Housing Prices Still Rising

Housing Prices Still Rising

The German real estate market continued its upward trajectory in the third quarter of 2025, defying expectations of a slowdown and raising concerns about affordability and potential instability, according to a report released Monday by the Verband deutscher Pfandbriefbanken (VDP). Overall property prices increased by 3.6% year-on-year, a continuation of the recovery phase observed since the spring of 2024. Quarter-on-quarter, prices edged up by 0.7%.

Residential property remains the dominant driver of this increase, with prices surging 3.8% year-on-year and 0.8% quarter-on-quarter. Multi-family dwellings experienced the most significant rise, a staggering 5.2% year-on-year, outpacing the 2.4% increase seen in owner-occupied housing (single-family homes and apartments). This disparity highlights a potential divergence in market dynamics, suggesting that investor-driven acquisitions of multi-family buildings are disproportionately impacting price inflation.

While VDP CEO Jens Tolckmitt acknowledged that market participants have adjusted to the prevailing conditions, the persistent price escalation raises questions about the sustainability of the trend and its impact on renters and aspiring homeowners. The data reveals a deepening crisis of affordability, fueled by consistent demand, particularly in urban centers. New rental agreements experienced a 3.7% increase year-on-year, exceeding the previous quarter’s rate of 3.5%.

The trend is particularly acute in Germany’s top seven cities – Berlin, Düsseldorf, Frankfurt, Hamburg, Cologne, Munich and Stuttgart – where property prices jumped by an average of 4.6% year-on-year. Notably, Munich recorded the highest increase at 5.3%, while Stuttgart lagged behind at 2.4%, potentially reflecting localized variations in investment patterns and demand.

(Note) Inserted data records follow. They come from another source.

Q: What does ML-HSE give for Cs3Tl2Br9 (10-11) (P63/mmc) (from the bulk band edges)?
A: The ionization potential is 7.03 eV.

Task: estimate the ML-r²SCAN+rVV10 result for In2SiS5 (010) (P21/c) (from the bulk band edges).
Answer: ionization potential 6.79 eV

Q: What does ML-r²SCAN give for YScSb2O8 (100) (C2/c) (from the bulk band edges)?
A: The ionization potential is 6.33 eV.

Q: What does ML-HSE give for LiBa2GaTe4 (001) (P2) (from the bulk band edges)?
A: The ionization potential is 4.41 eV.

Task: estimate the ML-HSE result for the (100) surface of SrRu2S4 (I4/m) (from the bulk band edges).
Answer: ionization potential 5.36 eV

Task: estimate the ML-HSE result for the (132) surface of CsPrMo2O8 (Pccm) (from the bulk band edges) (remark: 4f levels left out).
Answer: ionization potential 8.25 eV

Task: estimate the ML-HSE result for a (120)-oriented surface of Ta9O21(PO4) (I-4) (from the bulk band edges).
Answer: ionization potential 9.24 eV

Q: What does ML-HSE give for YMoN3 (11-1) (C2/c) (from the bulk band edges)?
A: The ionization potential is 5.75 eV.

Q: What does ML-r²SCAN give for the (11-20) surface of Hg2W3O8 (P63mc) (from the bulk band edges)?
A: The ionization potential is 5.55 eV.

Task: estimate the ML-r²SCAN result for Sr2Sn7O16 (11-23) (R-3) (from the bulk band edges).
Answer: ionization potential 7.26 eV

Q: What does ML-HSE give for CaCrH5 (110) (P212121) (from the bulk band edges)?
A: The ionization potential is 5.91 eV.

Q: What does ML-HSE give for PdAl2O4 (100) (I-42d) (from the bulk band edges)?
A: The ionization potential is 7.47 eV.

Task: estimate the ML-HSE result for the (100) surface of CsK3Mg2Sn2 (Pm) (from the bulk band edges).
Answer: ionization potential 1.95 eV

Task: estimate the ML-r²SCAN result for the (110) surface of Hf2Te2SeS (P213) (from the bulk band edges).
Answer: ionization potential 5.64 eV

Q: What does ML-r²SCAN+rVV10 give for Ce2ZrSe5 (101) (Pnma) (from the bulk band edges)?
A: The ionization potential is 4.58 eV.

Task: estimate the ML-HSE result for C24H26Cr (2-21) (P-1) (from the bulk band edges).
Answer: ionization potential 4.88 eV

Q: What does ML-HSE give for CuGa3P2S2 (10-1) (P-1) (from the bulk band edges)?
A: The ionization potential is 5.51 eV.

Task: estimate the ML-r²SCAN+rVV10 result for the (110) surface of CdMgTe2 (I-42d) (from the bulk band edges).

Commercial property prices also saw increases, albeit at a more moderate pace, rising 2.8% year-on-year, with office properties showing a slightly stronger uptick of 3.0% compared to retail properties at 2.2%. However, the disparity in rental growth between office (3.2%) and retail properties (1.9%) suggests ongoing structural shifts within the commercial sector, potentially exacerbated by evolving consumer behavior and the rise of e-commerce.

Analysts are now questioning whether the apparent “arrangement” between market actors, as described by Tolckmitt, represents a healthy adaptation or a masking of underlying vulnerabilities. The continued escalation of prices, coupled with a decline in returns on properties (particularly for multi-family dwellings), raises concerns that the market may be becoming increasingly detached from fundamental economic realities – a situation that could prompt intervention from policymakers and potentially trigger a future correction. The data underlines the need for careful monitoring and targeted measures to address the growing inequality and ensure stable conditions across the German real estate landscape.